* PROBLEM REQUIREMENTS
Using the faerie house text below, can you answer these?
1. Along the seacoast of which state are faerie houses a traditional craft?
2. Who made the enchanting creations that the text presents?
3. What kind of flag waves at the roof top peak?

* GIVEN TEXT
================

Mindfulness Meets Playfulness: A Gallery of Faerie Houses

As we age, the pressure to settle down and turn serious builds. Doesn’t play keep us healthy and encourage awareness?

A faerie house is a miniature structure crafted and/or placed outdoors to shelter real or imaginary creatures. An old stump or a hole in a tree can provide an ideal place for a tiny person to take up residence. This is a traditional craft along the Atlantic seacoast of Maine, where these houses are often made from sustainable, natural materials, including shells, seeds, leaves, rocks, bark and feathers. In the spirit of mindfulness, care is often taken to use things that are already dead and fallen or that won’t be harmed by being part of the faerie house.The structure should be friendly to spiritual and animal occupants, not merely eye candy for human beings. Some designs do incorporate broken pottery, recycled bottles and various man made materials. If you are interested, you can buy a kit or a pre-fab model online, but the experience is so much richer if you collect your own materials and design your own architecture. This is also a great way to learn about your environment and pick up some design, landscaping and construction skills.

Pixie Hollow Fairy House © Jeff Christiansen

Pixie Hollow Fairy House
© Jeff Christiansen

Here are some enchanting creations made by garden designers and artists. If you would like to see more of their work, please click on the links to investigate further.

Garden Walk, Garden Talk
fariryhouse4

“Nestled among the calamintha nepeta, fairies will always be minty fresh… maple leaf interior floors and an elegant maple bark exterior entry. Another impeccably designed two-story with a very high presence. The pear-leaf flag waves at the roof top peak to signal the call to fairy frivolity within.”

================

* PROVIDED INFORMATION
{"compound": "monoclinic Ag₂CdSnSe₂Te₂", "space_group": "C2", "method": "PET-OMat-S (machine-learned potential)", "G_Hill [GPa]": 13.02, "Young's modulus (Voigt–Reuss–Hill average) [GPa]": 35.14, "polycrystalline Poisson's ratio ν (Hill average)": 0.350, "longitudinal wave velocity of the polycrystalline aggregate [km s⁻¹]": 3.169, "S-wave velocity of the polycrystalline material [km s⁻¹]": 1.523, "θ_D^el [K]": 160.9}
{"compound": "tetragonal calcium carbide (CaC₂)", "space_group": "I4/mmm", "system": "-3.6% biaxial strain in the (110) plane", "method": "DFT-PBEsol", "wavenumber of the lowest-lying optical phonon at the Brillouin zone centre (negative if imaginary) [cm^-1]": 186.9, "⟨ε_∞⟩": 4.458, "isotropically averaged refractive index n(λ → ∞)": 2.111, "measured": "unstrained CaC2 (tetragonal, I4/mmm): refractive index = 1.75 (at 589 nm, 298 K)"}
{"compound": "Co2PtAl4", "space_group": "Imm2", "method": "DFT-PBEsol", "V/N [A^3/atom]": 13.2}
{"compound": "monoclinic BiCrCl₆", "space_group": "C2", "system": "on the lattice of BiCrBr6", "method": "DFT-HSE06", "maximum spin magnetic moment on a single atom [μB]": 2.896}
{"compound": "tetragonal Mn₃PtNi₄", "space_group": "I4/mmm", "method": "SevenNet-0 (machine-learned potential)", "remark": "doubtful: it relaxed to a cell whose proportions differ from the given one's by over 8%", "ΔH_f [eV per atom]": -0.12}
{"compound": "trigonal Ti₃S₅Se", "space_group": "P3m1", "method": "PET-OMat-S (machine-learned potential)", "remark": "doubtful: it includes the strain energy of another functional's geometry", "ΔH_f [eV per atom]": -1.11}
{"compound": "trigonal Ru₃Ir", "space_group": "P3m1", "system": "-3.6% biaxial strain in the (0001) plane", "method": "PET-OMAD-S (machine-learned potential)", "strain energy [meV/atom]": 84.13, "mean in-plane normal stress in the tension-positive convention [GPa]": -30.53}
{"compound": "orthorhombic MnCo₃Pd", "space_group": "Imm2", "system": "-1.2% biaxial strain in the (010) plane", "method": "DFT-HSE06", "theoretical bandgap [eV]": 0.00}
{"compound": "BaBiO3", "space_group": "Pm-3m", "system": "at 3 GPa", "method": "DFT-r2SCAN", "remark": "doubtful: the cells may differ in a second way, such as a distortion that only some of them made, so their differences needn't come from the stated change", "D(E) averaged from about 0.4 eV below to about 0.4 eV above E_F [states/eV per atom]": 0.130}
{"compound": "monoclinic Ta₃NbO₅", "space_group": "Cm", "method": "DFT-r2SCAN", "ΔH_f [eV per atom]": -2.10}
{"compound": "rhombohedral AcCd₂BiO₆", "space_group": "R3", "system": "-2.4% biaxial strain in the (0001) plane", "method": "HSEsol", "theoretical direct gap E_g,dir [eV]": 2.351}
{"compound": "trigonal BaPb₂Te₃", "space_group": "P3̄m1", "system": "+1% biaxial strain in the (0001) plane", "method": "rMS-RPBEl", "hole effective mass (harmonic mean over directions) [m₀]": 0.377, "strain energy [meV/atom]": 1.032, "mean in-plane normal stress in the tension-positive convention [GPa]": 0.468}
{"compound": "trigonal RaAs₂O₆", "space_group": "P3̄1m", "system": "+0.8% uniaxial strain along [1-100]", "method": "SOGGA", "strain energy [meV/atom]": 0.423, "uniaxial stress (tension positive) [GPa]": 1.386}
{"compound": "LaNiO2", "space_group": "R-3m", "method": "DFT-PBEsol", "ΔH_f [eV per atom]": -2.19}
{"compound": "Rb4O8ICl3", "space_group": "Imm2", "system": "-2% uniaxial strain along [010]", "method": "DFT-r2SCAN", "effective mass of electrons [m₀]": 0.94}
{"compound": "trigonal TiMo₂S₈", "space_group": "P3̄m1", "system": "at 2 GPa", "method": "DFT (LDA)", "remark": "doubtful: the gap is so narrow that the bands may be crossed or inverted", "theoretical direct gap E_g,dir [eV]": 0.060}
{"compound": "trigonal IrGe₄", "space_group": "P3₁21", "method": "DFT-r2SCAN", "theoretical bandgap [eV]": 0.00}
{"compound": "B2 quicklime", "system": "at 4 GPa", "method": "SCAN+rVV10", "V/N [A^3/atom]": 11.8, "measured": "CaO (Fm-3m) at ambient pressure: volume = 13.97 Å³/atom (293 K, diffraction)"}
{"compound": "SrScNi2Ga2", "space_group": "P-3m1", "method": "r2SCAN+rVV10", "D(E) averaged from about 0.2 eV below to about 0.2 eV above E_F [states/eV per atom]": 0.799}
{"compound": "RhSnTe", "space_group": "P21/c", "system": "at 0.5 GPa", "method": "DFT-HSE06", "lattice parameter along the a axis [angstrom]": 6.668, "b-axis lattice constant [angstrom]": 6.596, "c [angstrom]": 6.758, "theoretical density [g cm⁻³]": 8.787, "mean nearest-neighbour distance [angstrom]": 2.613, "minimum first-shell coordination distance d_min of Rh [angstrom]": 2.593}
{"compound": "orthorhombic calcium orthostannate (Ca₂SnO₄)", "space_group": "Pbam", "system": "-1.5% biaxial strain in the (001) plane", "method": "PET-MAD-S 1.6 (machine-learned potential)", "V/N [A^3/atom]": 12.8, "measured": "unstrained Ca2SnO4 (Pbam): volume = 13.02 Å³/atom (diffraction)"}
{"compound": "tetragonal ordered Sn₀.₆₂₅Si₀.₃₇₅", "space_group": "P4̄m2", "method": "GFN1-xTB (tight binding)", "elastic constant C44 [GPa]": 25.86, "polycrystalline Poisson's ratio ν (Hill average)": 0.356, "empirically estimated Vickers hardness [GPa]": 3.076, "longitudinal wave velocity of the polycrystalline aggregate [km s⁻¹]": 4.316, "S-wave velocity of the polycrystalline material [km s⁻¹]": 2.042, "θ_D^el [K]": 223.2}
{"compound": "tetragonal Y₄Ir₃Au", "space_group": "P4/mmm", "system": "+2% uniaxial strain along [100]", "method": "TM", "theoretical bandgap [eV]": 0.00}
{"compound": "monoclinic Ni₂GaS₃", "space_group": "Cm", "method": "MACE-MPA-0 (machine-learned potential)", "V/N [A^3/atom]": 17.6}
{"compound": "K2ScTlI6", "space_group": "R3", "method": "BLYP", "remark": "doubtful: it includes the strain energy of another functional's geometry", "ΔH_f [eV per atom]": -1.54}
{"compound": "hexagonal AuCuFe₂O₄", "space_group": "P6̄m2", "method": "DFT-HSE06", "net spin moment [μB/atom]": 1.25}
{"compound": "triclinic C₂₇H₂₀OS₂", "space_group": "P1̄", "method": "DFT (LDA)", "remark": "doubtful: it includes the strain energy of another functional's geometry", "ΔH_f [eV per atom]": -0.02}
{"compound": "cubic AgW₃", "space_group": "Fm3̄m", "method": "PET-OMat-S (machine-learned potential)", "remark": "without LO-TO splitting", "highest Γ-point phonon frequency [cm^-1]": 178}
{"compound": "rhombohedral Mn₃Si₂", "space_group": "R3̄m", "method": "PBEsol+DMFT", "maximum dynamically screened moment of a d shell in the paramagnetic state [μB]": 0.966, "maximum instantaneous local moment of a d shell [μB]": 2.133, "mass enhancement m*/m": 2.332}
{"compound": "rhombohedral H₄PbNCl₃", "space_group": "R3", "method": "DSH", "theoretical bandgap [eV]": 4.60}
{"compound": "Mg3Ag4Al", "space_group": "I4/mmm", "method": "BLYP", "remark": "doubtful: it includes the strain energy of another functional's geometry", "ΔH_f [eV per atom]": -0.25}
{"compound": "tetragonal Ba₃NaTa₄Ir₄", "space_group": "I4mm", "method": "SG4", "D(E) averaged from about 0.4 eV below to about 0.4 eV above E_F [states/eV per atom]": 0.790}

================

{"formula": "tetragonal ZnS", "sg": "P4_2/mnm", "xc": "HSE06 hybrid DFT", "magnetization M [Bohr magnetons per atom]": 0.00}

================

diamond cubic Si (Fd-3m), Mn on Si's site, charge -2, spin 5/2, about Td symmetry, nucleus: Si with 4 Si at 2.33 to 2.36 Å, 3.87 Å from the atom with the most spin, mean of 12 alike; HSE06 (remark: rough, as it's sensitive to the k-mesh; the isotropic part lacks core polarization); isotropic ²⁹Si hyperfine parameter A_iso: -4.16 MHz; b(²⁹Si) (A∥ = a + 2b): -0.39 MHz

================

* RESPONSE TO THE EXERCISE
1. Maine
2. Garden designers and artists
3. A pear-leaf flag